It’s tough being a child actor – even more so when you are catapulted to stardom quickly thanks to a well-established franchise with a rabid fan base. It’s as true today as when Wil Wheaton had to endure the whole alt.wesley.crusher.die.die.die hatred in the ’80s and ’90s. Wheaton managed to work through it and become an influential figure in nerd and internet culture, but unfortunately, not all child actors can grow up to be Wil Wheaton. Sometimes child stardom just ruins everything, which is exactly what Jake Lloyd claims happened when he starred as young Anakin Skywalker in Star Wars Episode I: The Phantom Menace.

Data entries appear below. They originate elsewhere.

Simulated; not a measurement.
{"formula": "TiMn2Ga4", "space_group": "I4/mmm", "property": "Bader charges", "method": {"name": "r²SCAN, with Bader's analysis of the density", "program": "our DFT code", "known_error": "In our tests on over 100 crystals, our DFT code's and VASP's mean charges of an element differed by 0.01 e in the median, and by about 0.3 e at most, in perchlorates, where our DFT code's match a calculation with all the electrons."}, "notes": ["A Bader charge is not an oxidation state: in a salt it's usually smaller, and in an alloy it also counts how the atoms share the space.", "Our own script averages the atoms' charges, and gives any maximum of the density on a bond between two like atoms of a non-metal or metalloid to those atoms.", "Electrons between the atoms, as in an electride, count as an atom's unless the density has a maximum there.", "The remaining notes are on the crystal's structure and ground state.", "r²SCAN can give a metal moments that are too large, or that the real one lacks, and can choose the wrong order."], "structure": {"cell": {"a": 6.323, "c": 5.147}, "sites": [["Ti", "2a", 0, 0, 0], ["Mn", "4d", 0, 0.5, 0.25], ["Ga", "8h", 0.2993, 0.2993, 0]], "relaxed_in": "r²SCAN", "starting_structure": "a calculated one from the Alexandria database"}, "values": {"mean_charges_e": {"Ti": 1.23, "Mn": 0.3, "Ga": -0.46}, "mean_basin_volumes_Å3": {"Ti": 12.1, "Mn": 12.3, "Ga": 16.5}}, "ground_state": {"method": "r²SCAN", "program": "our DFT code", "energy_above_hull_meV_per_atom": 74, "magnetic_order": "ferrimagnetic"}, "run_times": {"this_property": ["Our DFT code, r²SCAN single point with Bader charges (7 atoms, 1,280 k-points, spin-polarised): 70 s on 4 vCPUs (AMD EPYC)."]}}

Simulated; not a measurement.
{"formula": "MnSO4", "space_group": "Pmn2_1", "property": "magnetocrystalline anisotropy and orbital moments", "method": {"name": "r²SCAN with spin–orbit coupling, by second variation with a local stand-in for r²SCAN's exchange–correlation kernel in the spins' response", "program": "dft", "known_error": "On insulators with first-row d³ or high-spin d⁵ ions in our tests, it missed the measured anisotropy by up to 0.35 meV per magnetic atom."}, "notes": ["In the calculated order, spins are opposed in all of the Mn–Mn pairs at 4.01 Å and in none at 4.71 Å. The real crystal's pattern can be another.", "Spin–orbit coupling is added to the collinear state by second variation. In r²SCAN the spin moments within atomic spheres are Mn ±4.25 μB. This calculation leaves out the U, so its moments and gap differ from the ground state's. Without spin–orbit coupling, and on a rough k-mesh, the gap is about 4.2 eV.", "The finest k-mesh has 256 points, with 155 empty bands and a smearing of 0.05 eV.", "The anisotropy is for 0 K, and includes the dipolar energy.", "The remaining notes are on the crystal's structure and ground state.", "In our tests on oxides of divalent Mn or Ni, the gap in r²SCAN with a U was mostly too narrow, by up to 1.8 eV.", "r²SCAN+U can choose the wrong magnetic order, or give one to a crystal that really has none."], "caution": "Some of these results are doubtful; see the notes after them.", "structure": {"cell": {"a": 6.218, "b": 4.739, "c": 4.711}, "sites": [["Mn", "2a", 0, 0.099, 0], ["S", "2a", 0, 0.6669, 0.4481], ["O", "2a", 0, 0.3694, 0.3668], ["O", "2a", 0, 0.6967, 0.7582], ["O", "4b", 0.1899, 0.8155, 0.3218]], "relaxed_in": "r²SCAN+U (U = 1.7 eV on Mn)", "starting_structure": "a calculated one from the Open Quantum Materials Database"}, "values": {"anisotropy_constant_MJ_per_m3": 0.027, "anisotropy_energy_meV_per_magnetic_atom": 0.011, "easy_axis": "c", "hard_axis": "a", "direction_is_clear_of_the_known_error": false}, "ground_state": {"method": "r²SCAN+U", "program": "dft", "energy_above_hull_meV_per_atom": 11, "magnetic_order": "antiferromagnetic"}, "notes_on_the_results": {"notes": ["The easiest direction comes out as c. Spins along b cost 0.0115 meV per magnetic atom more, and along a, the hardest, 0.0420. The barrier between the first two is K = 0.0265 MJ/m³, to within about 0.0001 from the k-points and their smearing. K is less than semilocal functionals usually miss by in an insulator, so which direction is easier isn't settled.", "In meV per magnetic atom, the energy along b less that along c is made of −0.0044 from spin–orbit coupling in second variation and +0.0159 from the dipolar fields of every atom's moment, an anion's too (without a sample's shape). Half the change in each element's spin–orbit energy is Mn −0.0066, S +0.0009, O +0.0011. That splits what two elements cause together equally between them, and would add up to the first part if second order were exact.", "Orbital moments within atomic spheres are all under 0.002 μB.", "The remaining notes are on the crystal's structure and ground state.", "The crystal lies 11 meV per atom above another structure of this formula, a measured one (COD 1538523) in space group Cmcm."]}, "run_times": {"this_property": ["r²SCAN single point with force-theorem magnetic anisotropy (24 atoms, 32 k-points, spin-polarised): 2.5 min on 4 vCPUs (Intel Xeon).", "r²SCAN single point with force-theorem magnetic anisotropy (24 atoms, 32 k-points, 256-point k-mesh for the non-self-consistent bands, spin-polarised): 2.2 min on 16 vCPUs (AMD EPYC).", "pymatgen, Ewald sums of magnetic dipoles: 1 s on 4 vCPUs (AMD EPYC).", "Together these used 45 vCPU-minutes."]}}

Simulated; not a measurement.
{"formula": "Mg5Ag2", "space_group": "Ibam", "property": "optical response and colour of a metal", "method": {"name": "r²SCAN", "program": "dft", "known_error": "In our tests on 21 metals, its reflectance near 633 nm missed the measured one by 4 percentage points in the median, but by 19 to 28 in copper, TiN and AuAl₂, and in an earlier test by 38 in VN."}, "notes": ["The spectrum is that of independent particles, without local fields or spin–orbit coupling. The free electrons' damping isn't calculated, but taken as 0.1 eV. The transitions between bands are smeared by 0.1 eV, and their lifetimes, which would smooth peaks and dips, are left out.", "A reflectance is a flat surface's at normal incidence, and the colour is that of its mirror reflection in daylight. They and ε are means over polarisations. The film is free-standing and has that mean ε, and the sunlight is AM1.5G. The sphere is far smaller than the wavelength, and a value for a range is a mean over photon energy.", "r²SCAN puts the filled d bands of Ag too high, so any transitions from them begin too low, in a true metal by some tenths of an eV.", "The lowest plasmon is taken as the first energy at which ε₁ rises through zero with an ε₂ under 2, or under 5 if that zero is sharp. The strongest peak of energy loss can lie far higher. Over 8 eV ε₁ often grazes zero, so the plasmon can be many eV wide, and another zero could have counted. Its energy hasn't been tested against measurement."], "structure": {"cell": {"a": 7.053, "b": 13.397, "c": 5.999}, "sites": [["Mg", "4a", 0, 0, 0.25], ["Mg", "8g", 0, 0.2326, 0.25], ["Mg", "8j", 0.1578, 0.4145, 0], ["Ag", "8j", 0.2327, 0.6233, 0]], "relaxed_in": "r²SCAN", "starting_structure": "a calculated one from the Alexandria database"}, "values": {"unscreened_plasma_energy_of_free_electrons_eV": 6.66, "least_unscreened_plasma_energy_over_polarisations_eV": 6.45, "polarisation_of_plasmon_and_onset": "none, as they are those of the mean ε", "lowest_plasmon_eV": 9.54, "interband_onset_eV": null, "reflectance_percent": {"450 nm": 81, "550 nm": 83, "633 nm": 83, "650 nm": 82}, "permittivity_at_633_nm": {"ε1": -25, "ε2": 14}, "interband_ε2": {"0.5 eV": 93, "0.75 eV": 45, "1 eV": 25, "1.25 eV": 22, "1.5 eV": 21, "2 eV": 13, "3 eV": 4.5, "5 eV": 1.0}, "plasmonic_quality_−ε1/ε2_at_633_nm": 1.7, "colour_CIELAB": {"L*": 93, "a*": -1, "b*": 1, "C*": 1}, "sunlight_absorbed_by_an_opaque_piece_percent": 16, "daylight_through_a_10_nm_film_percent": 25, "width_of_hyperbolic_range_eV": 0.0, "absorption_of_a_small_sphere_in_water_um2_per_um3": {"400 to 700 nm": 10, "700 to 1350 nm": 2.3}, "mean_interband_ε2_from_800_to_2500_nm": 35}, "ground_state": {"method": "r²SCAN", "program": "dft", "energy_above_hull_meV_per_atom": 30, "magnetic_order": "none"}, "notes_on_the_results": {"notes": ["The free electrons' plasma energy is 6.66 eV (6.6 along a, 6.4 along b and 6.9 along c). With the transitions between bands, the lowest plasmon lies at 9.54 eV, where the mean ε₁ rises through zero and ε₂, with the free electrons' part, is 0.68.", "Up to 8 eV, the mean ε₂ of the transitions between bands has a local peak of 1.5 at 5.6 eV. It is already over 1 at 0.3 eV, the lowest energy that is looked at, so no onset is given. A clear window, in which it stays under 1 just above the plasmon, is looked for only where the plasmon lies under 5 eV.", "Between 0.5 and 5 eV, a small sphere of it in water absorbs with its most prominent peak at 4.83 eV, where its cross-section for each volume is 444 μm² per μm³ and ε is −3.3 + 1.1i. The sphere's plasmon needs ε₁ near −3.5 and a small ε₂."]}, "run_times": {"this_property": ["r²SCAN single point with independent-particle optics (14 atoms, 240 k-points, 120-point k-mesh for the optics, 172 bands, k·p interpolation between the k-points): 1.8 min on 4 vCPUs (AMD EPYC)."]}}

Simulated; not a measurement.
{"formula": "InSb", "space_group": "F-43m", "property": "the elastic constants, and the bulk, shear and Young's moduli", "method": {"name": "small strains, starting from the crystal as relaxed in rev-vdW-DF2", "program": "VASP 6.6.1", "run_in": "rev-vdW-DF2", "as_run": ["VASP strained the relaxed crystal, in rev-vdW-DF2."], "in_general": "The cell is strained slightly along each independent direction, its atoms are relaxed, and the elastic constants are read from the stresses, in the ground state's own method and magnetic order. The moduli are Hill's means for a dense polycrystal at 0 K. They say how a perfect crystal gives at first, and nothing of when it yields or breaks. Our DFT code, VASP or ABINIT gives the forces and stresses, and our own scripts fit the constants to them. Outside our DFT code they also relax the atoms, and they correct VASP's stress for its cutoff."}, "notes": ["VASP strained the relaxed crystal, in rev-vdW-DF2."], "structure": {"cell": {"a": 6.586}, "sites": [["In", "4a", 0, 0, 0], ["Sb", "4c", 0.25, 0.25, 0.25]], "relaxed_in": "rev-vdW-DF2", "starting_structure": "a measured one from the Crystallography Open Database"}, "values": {"bulk_modulus_in_GPa": 39, "shear_modulus_in_GPa": 19, "Young's_modulus_in_GPa": 49}, "notes_on_the_results": {"notes": ["Elastic constants in GPa (atoms relaxed under strains of about 2%): C₁₁ = 55.5, C₁₂ = 30.2, C₄₄ = 25.5.", "A polycrystal, by Hill's mean: bulk modulus 38.6 GPa, shear modulus 19.2 GPa, Young's modulus 49.5 GPa, Poisson's ratio 0.29."]}, "run_times": {"this_calculation": ["The learned potential PET-OMat, finite-difference Hessian to precondition DFT's relaxation, 2 runs (2 atoms): 9 to 10 s each on 4 vCPUs (AMD EPYC).", "VASP, rev-vdW-DF2 relaxation in a fixed cell for the elastic constants, 2 runs (2 atoms, 18×18×18 k-mesh, 3 steps): 3.8 to 5.1 min each on 16 vCPUs (AMD EPYC).", "Together these used 2.4 vCPU-hours."]}}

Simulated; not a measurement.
{"formula": "Ra2LaTaO6", "space_group": "C2/m", "property": "band gap under pressure", "method": {"name": "r²SCAN, from cells of slightly less and more volume with the shape and atoms relaxed, at 0 K", "program": "dft", "known_error": "In our tests of r²SCAN on nine mostly stiff crystals without moments, the gap's dE/d ln V was on average 1.0 eV from the measured one and its dE/dP 7 meV per GPa, though a soft crystal's error per GPa can be many times that."}, "notes": ["The slopes leave out spin–orbit coupling, which can change them.", "The remaining notes are on the crystal's structure and ground state.", "Nearly all the compounds of Ra from which the hull is built are copies of like elements' compounds, so a missing competing phase is likelier than usual.", "In a wide-gap oxide of Ti, V, Nb, Ta, Mo or W, the gap in r²SCAN is typically 0 to 15% below the measured edge of absorption, by our tests."], "caution": "Some of these results are doubtful; see the notes after them.", "values": {"gap_slope_with_pressure_meV_per_GPa": 12.5, "gap_slope_with_log_volume_eV": -1.62, "least_direct_gap_slope_with_log_volume_eV": -3.03, "hydrostatic_bulk_modulus_GPa": 130}, "structure": {"cell": {"a": 10.705, "b": 6.178, "c": 6.212, "beta": 125.33}, "sites": [["Ra", "4i", 0.2493, 0, 0.7479], ["La", "2a", 0, 0, 0], ["Ta", "2d", 0, 0.5, 0.5], ["O", "4i", 0.2725, 0, 0.2321], ["O", "8j", 0.021, 0.271, 0.2943]], "relaxed_in": "r²SCAN", "starting_structure": "a guess, made by putting other elements into another crystal's structure, with its cell estimated from like compounds, by learned potentials and a fit to DFT's volumes"}, "ground_state": {"method": "r²SCAN", "program": "dft", "energy_above_hull_meV_per_atom": 0, "band_gap_eV": 4.03, "band_gap_with_spin_orbit_eV": 4.02, "magnetic_order": "none"}, "notes_on_the_results": {"notes": ["With 2% less and more volume (steps of 0.02 in ln V), and the shape and atoms relaxed, the pressure changes by +2.71 and −2.48 GPa, which is a bulk modulus of 130 GPa. Each 1% of volume changes a by 0.35%, b by 0.36% and c by 0.28%, and the angles too.", "The r²SCAN gap changes by +29 meV when squeezed and by −35 meV when stretched, so dE/d ln V is −1.62 eV and dE/dP is 12.5 meV per GPa.", "The least direct gap changes by +60 meV when squeezed and by −61 meV when stretched, so its dE/d ln V is −3.03 eV and its dE/dP is 23.4 meV per GPa.", "Its elastic constants didn't settle whether the structure is mechanically stable, and these results are for it with its symmetry kept."]}, "run_times": {"this_property": ["r²SCAN relaxation in a fixed cell, 7 runs (10 atoms, 6×6×6 k-mesh): from 12 s (1 step) to 72 s (5 steps) on 16 vCPUs, summing to 4.6 min.", "r²SCAN single point with band energies, 3 runs (10 atoms, 60 k-points): from 26 s (bands at 75 k-points) to 46 s (bands at 74 k-points) on 4 vCPUs (Intel Xeon), summing to 1.9 min.", "Together these used 82 vCPU-minutes."]}}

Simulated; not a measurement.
{"formula": "Nb2MoIr", "space_group": "P4/mmm", "property": "Mössbauer parameters", "of": {"nucleus": "193Ir"}, "method": {"name": "r²SCAN", "program": "our DFT code", "known_error": "In our tests its isomer shifts missed 7 measured ones by 0.12 mm/s on average, of a range of 2.5, but none was in an alloy."}, "notes": ["The parameters are for atoms at rest. They are calculated with harder PAW data than usual. Velocities are for the γ ray of 73 keV. The splitting has the sign of eQVzz, for the ground level's tabulated quadrupole moment Q of +751 mb (Stone, IAEA, INDC(NDS)-0833, 2021).", "The isomer shift is against Ir metal, from the density at the nucleus by a straight line that is fitted to the measured shifts of 7 sites. So few sites make the known error itself unsure, and five of them are complex ions, which we calculated in salts of our own choice. We have compared this nucleus's splitting with measurement in only one oxide, where they agreed.", "Spin–orbit coupling is left out, which can move the gradients at and beside Ir. In our tests it moved some heavy elements' by next to nothing, and Bi's in Bi₂Se₃ by over half.", "In our repeats, our DFT code's and VASP's largest splittings of this nucleus differed by over a quarter in 8 of 34 crystals."], "structure": {"cell": {"a": 3.233, "c": 6.288}, "sites": [["Nb", "2g", 0, 0, 0.246], ["Mo", "1c", 0.5, 0.5, 0], ["Ir", "1d", 0.5, 0.5, 0.5]], "relaxed_in": "r²SCAN", "starting_structure": "a calculated one from the Alexandria database"}, "values": {"sites": {"Ir": {"isomer_shift_mm_per_s": 1.45}}}, "ground_state": {"method": "r²SCAN", "program": "our DFT code", "energy_above_hull_meV_per_atom": 67, "magnetic_order": "none"}, "notes_on_the_results": {"notes": ["By Löwdin's projections, Ir's d orbitals hold 7.93 electrons, and dxy + dx²−y² − (dxz + dyz)/2 − dz² is +0.04, with z along the axis of Vzz. These counts move charge from anions to cations, so they compare only between sites with like neighbours, and to about 0.03 electron. A positive imbalance makes Vzz more positive, but uneven p orbitals, which aren't counted, often outweigh it.", "The remaining notes are on the crystal's structure and ground state.", "Another structure of this formula, one built by analogy with a form of Ta₂MoIr, in space group Fm-3m, lies 10 meV per atom below the crystal."]}, "run_times": {"this_property": ["Our DFT code, r²SCAN single point with electric field gradients (4 atoms, 15,000 k-points, 800 eV cutoff): 42 s on 16 vCPUs (Intel Xeon).", "Our DFT code, r²SCAN single point with electric field gradients (4 atoms, 5,832 k-points, 800 eV cutoff): 65 s on 4 vCPUs (Intel Xeon).", "Our DFT code, r²SCAN single point (4 atoms, 3,150 k-points): 22 s on 4 vCPUs (AMD EPYC).", "Together these used 17 vCPU-minutes."]}}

It’s hard to believe Lloyd would have understood what kind of a change his life would undergo when he was cast as Anakin at the age of eight. In a recent interview with The Daily Mail, he says that his rapid rise to fame basically destroyed his childhood. Children taunted Lloyd by making lightsaber noises every time they saw him and made school life “a living hell.” Not that he got to spend a great deal of time at school, anyway, as he was doing up to 60 interviews a day at one point.
The Phantom Menace was considered a disappointment by many Star Wars fans – and young Anakin (along with Jar Jar Binks) became a focus point for much of fandom’s anger and frustration. While Lloyd doesn’t mention this hatred specifically (perhaps he was too young to be fully aware of it), he does acknowledge that it was difficult to be part of something so ill-received by the fanbase: “When you have something like that there’s a lot of expectations for it to meet the standards of the public and I don’t think George did that.”
The entire experience affected Lloyd so greatly that he destroyed all of his Star Wars memorabilia, re-appeared as Anakin only in five video games, and can’t watch Episode I anymore. He says it “would be kind of creepy.” It also ruined him on the acting game as a whole and he decided to never act again. So, if you’re wondering why you never saw “that Anakin kid” in anything after Episode I, it looks like we can chalk it up to the crazy, potentially traumatizing effects of rapid child stardom and George Lucas.